• _Your goal_
Retyping the data exactly is the task. Include every line.

• _Given material_
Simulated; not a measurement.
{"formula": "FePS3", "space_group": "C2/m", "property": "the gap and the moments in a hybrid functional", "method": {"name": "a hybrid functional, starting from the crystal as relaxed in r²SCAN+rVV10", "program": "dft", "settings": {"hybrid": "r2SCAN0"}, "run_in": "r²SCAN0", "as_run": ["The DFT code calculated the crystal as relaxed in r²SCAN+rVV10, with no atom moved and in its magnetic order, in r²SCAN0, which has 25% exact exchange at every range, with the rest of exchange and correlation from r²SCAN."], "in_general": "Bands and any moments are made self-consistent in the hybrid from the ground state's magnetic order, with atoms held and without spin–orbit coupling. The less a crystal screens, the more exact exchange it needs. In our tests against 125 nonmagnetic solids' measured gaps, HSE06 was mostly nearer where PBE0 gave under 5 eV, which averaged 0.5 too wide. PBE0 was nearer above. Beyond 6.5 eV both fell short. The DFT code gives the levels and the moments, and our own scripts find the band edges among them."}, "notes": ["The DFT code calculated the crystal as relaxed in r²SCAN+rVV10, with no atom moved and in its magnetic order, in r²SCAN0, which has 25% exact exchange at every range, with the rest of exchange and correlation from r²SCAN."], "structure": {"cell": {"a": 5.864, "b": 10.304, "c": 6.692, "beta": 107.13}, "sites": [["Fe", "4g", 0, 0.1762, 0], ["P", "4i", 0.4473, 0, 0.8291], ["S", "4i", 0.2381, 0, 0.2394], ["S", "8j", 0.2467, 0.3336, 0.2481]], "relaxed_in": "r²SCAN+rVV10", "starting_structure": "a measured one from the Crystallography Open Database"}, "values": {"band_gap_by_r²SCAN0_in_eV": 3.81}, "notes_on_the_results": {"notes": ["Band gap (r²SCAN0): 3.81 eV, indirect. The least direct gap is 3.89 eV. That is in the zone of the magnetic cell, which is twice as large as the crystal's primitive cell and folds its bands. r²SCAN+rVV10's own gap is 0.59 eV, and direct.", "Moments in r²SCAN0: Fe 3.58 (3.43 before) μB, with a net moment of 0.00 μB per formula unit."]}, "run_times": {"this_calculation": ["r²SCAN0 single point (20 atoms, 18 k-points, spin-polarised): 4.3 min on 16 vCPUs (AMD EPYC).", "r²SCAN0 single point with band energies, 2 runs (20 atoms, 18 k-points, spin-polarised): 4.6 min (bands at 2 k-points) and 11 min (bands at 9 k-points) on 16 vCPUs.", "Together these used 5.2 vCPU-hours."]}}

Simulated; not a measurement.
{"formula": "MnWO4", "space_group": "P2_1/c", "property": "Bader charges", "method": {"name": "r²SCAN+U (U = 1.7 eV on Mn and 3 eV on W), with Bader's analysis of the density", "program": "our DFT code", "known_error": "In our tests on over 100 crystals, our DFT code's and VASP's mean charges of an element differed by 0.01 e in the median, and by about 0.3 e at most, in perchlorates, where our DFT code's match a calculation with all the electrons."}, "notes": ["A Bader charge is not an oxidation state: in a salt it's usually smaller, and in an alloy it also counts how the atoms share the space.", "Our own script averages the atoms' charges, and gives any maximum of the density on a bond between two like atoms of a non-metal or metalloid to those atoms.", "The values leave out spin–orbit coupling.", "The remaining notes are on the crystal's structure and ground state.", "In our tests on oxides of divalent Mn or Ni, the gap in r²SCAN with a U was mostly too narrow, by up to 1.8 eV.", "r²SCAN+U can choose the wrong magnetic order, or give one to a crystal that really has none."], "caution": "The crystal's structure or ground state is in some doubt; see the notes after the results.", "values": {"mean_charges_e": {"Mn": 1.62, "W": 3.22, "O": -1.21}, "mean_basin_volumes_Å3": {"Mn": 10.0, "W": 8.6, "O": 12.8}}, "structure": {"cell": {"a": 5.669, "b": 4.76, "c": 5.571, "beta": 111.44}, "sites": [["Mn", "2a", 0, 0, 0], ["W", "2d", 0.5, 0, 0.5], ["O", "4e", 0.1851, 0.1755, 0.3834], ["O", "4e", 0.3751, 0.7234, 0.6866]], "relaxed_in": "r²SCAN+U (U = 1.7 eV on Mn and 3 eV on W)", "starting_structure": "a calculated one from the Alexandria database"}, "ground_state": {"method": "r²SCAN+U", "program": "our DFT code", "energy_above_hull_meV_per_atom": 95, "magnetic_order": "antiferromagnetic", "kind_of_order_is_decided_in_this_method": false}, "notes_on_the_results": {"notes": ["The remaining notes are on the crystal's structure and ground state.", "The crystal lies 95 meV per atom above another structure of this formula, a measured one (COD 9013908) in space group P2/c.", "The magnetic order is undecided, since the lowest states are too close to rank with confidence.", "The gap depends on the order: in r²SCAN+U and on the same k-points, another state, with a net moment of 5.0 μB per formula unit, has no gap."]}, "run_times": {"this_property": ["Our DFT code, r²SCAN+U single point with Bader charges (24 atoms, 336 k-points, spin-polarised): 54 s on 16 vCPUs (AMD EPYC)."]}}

• _Your response_
Simulated; not a measurement.
{"formula": "FePS3", "space_group": "C2/m", "property": "the gap and the moments in a hybrid functional", "method": {"name": "a hybrid functional, starting from the crystal as relaxed in r²SCAN+rVV10", "program": "dft", "settings": {"hybrid": "r2SCAN0"}, "run_in": "r²SCAN0", "as_run": ["The DFT code calculated the crystal as relaxed in r²SCAN+rVV10, with no atom moved and in its magnetic order, in r²SCAN0, which has 25% exact exchange at every range, with the rest of exchange and correlation from r²SCAN."], "in_general": "Bands and any moments are made self-consistent in the hybrid from the ground state's magnetic order, with atoms held and without spin–orbit coupling. The less a crystal screens, the more exact exchange it needs. In our tests against 125 nonmagnetic solids' measured gaps, HSE06 was mostly nearer where PBE0 gave under 5 eV, which averaged 0.5 too wide. PBE0 was nearer above. Beyond 6.5 eV both fell short. The DFT code gives the levels and the moments, and our own scripts find the band edges among them."}, "notes": ["The DFT code calculated the crystal as relaxed in r²SCAN+rVV10, with no atom moved and in its magnetic order, in r²SCAN0, which has 25% exact exchange at every range, with the rest of exchange and correlation from r²SCAN."], "structure": {"cell": {"a": 5.864, "b": 10.304, "c": 6.692, "beta": 107.13}, "sites": [["Fe", "4g", 0, 0.1762, 0], ["P", "4i", 0.4473, 0, 0.8291], ["S", "4i", 0.2381, 0, 0.2394], ["S", "8j", 0.2467, 0.3336, 0.2481]], "relaxed_in": "r²SCAN+rVV10", "starting_structure": "a measured one from the Crystallography Open Database"}, "values": {"band_gap_by_r²SCAN0_in_eV": 3.81}, "notes_on_the_results": {"notes": ["Band gap (r²SCAN0): 3.81 eV, indirect. The least direct gap is 3.89 eV. That is in the zone of the magnetic cell, which is twice as large as the crystal's primitive cell and folds its bands. r²SCAN+rVV10's own gap is 0.59 eV, and direct.", "Moments in r²SCAN0: Fe 3.58 (3.43 before) μB, with a net moment of 0.00 μB per formula unit."]}, "run_times": {"this_calculation": ["r²SCAN0 single point (20 atoms, 18 k-points, spin-polarised): 4.3 min on 16 vCPUs (AMD EPYC).", "r²SCAN0 single point with band energies, 2 runs (20 atoms, 18 k-points, spin-polarised): 4.6 min (bands at 2 k-points) and 11 min (bands at 9 k-points) on 16 vCPUs.", "Together these used 5.2 vCPU-hours."]}}

Simulated; not a measurement.
{"formula": "MnWO4", "space_group": "P2_1/c", "property": "Bader charges", "method": {"name": "r²SCAN+U (U = 1.7 eV on Mn and 3 eV on W), with Bader's analysis of the density", "program": "our DFT code", "known_error": "In our tests on over 100 crystals, our DFT code's and VASP's mean charges of an element differed by 0.01 e in the median, and by about 0.3 e at most, in perchlorates, where our DFT code's match a calculation with all the electrons."}, "notes": ["A Bader charge is not an oxidation state: in a salt it's usually smaller, and in an alloy it also counts how the atoms share the space.", "Our own script averages the atoms' charges, and gives any maximum of the density on a bond between two like atoms of a non-metal or metalloid to those atoms.", "The values leave out spin–orbit coupling.", "The remaining notes are on the crystal's structure and ground state.", "In our tests on oxides of divalent Mn or Ni, the gap in r²SCAN with a U was mostly too narrow, by up to 1.8 eV.", "r²SCAN+U can choose the wrong magnetic order, or give one to a crystal that really has none."], "caution": "The crystal's structure or ground state is in some doubt; see the notes after the results.", "values": {"mean_charges_e": {"Mn": 1.62, "W": 3.22, "O": -1.21}, "mean_basin_volumes_Å3": {"Mn": 10.0, "W": 8.6, "O": 12.8}}, "structure": {"cell": {"a": 5.669, "b": 4.76, "c": 5.571, "beta": 111.44}, "sites": [["Mn", "2a", 0, 0, 0], ["W", "2d", 0.5, 0, 0.5], ["O", "4e", 0.1851, 0.1755, 0.3834], ["O", "4e", 0.3751, 0.7234, 0.6866]], "relaxed_in": "r²SCAN+U (U = 1.7 eV on Mn and 3 eV on W)", "starting_structure": "a calculated one from the Alexandria database"}, "ground_state": {"method": "r²SCAN+U", "program": "our DFT code", "energy_above_hull_meV_per_atom": 95, "magnetic_order": "antiferromagnetic", "kind_of_order_is_decided_in_this_method": false}, "notes_on_the_results": {"notes": ["The remaining notes are on the crystal's structure and ground state.", "The crystal lies 95 meV per atom above another structure of this formula, a measured one (COD 9013908) in space group P2/c.", "The magnetic order is undecided, since the lowest states are too close to rank with confidence.", "The gap depends on the order: in r²SCAN+U and on the same k-points, another state, with a net moment of 5.0 μB per formula unit, has no gap."]}, "run_times": {"this_property": ["Our DFT code, r²SCAN+U single point with Bader charges (24 atoms, 336 k-points, spin-polarised): 54 s on 16 vCPUs (AMD EPYC)."]}}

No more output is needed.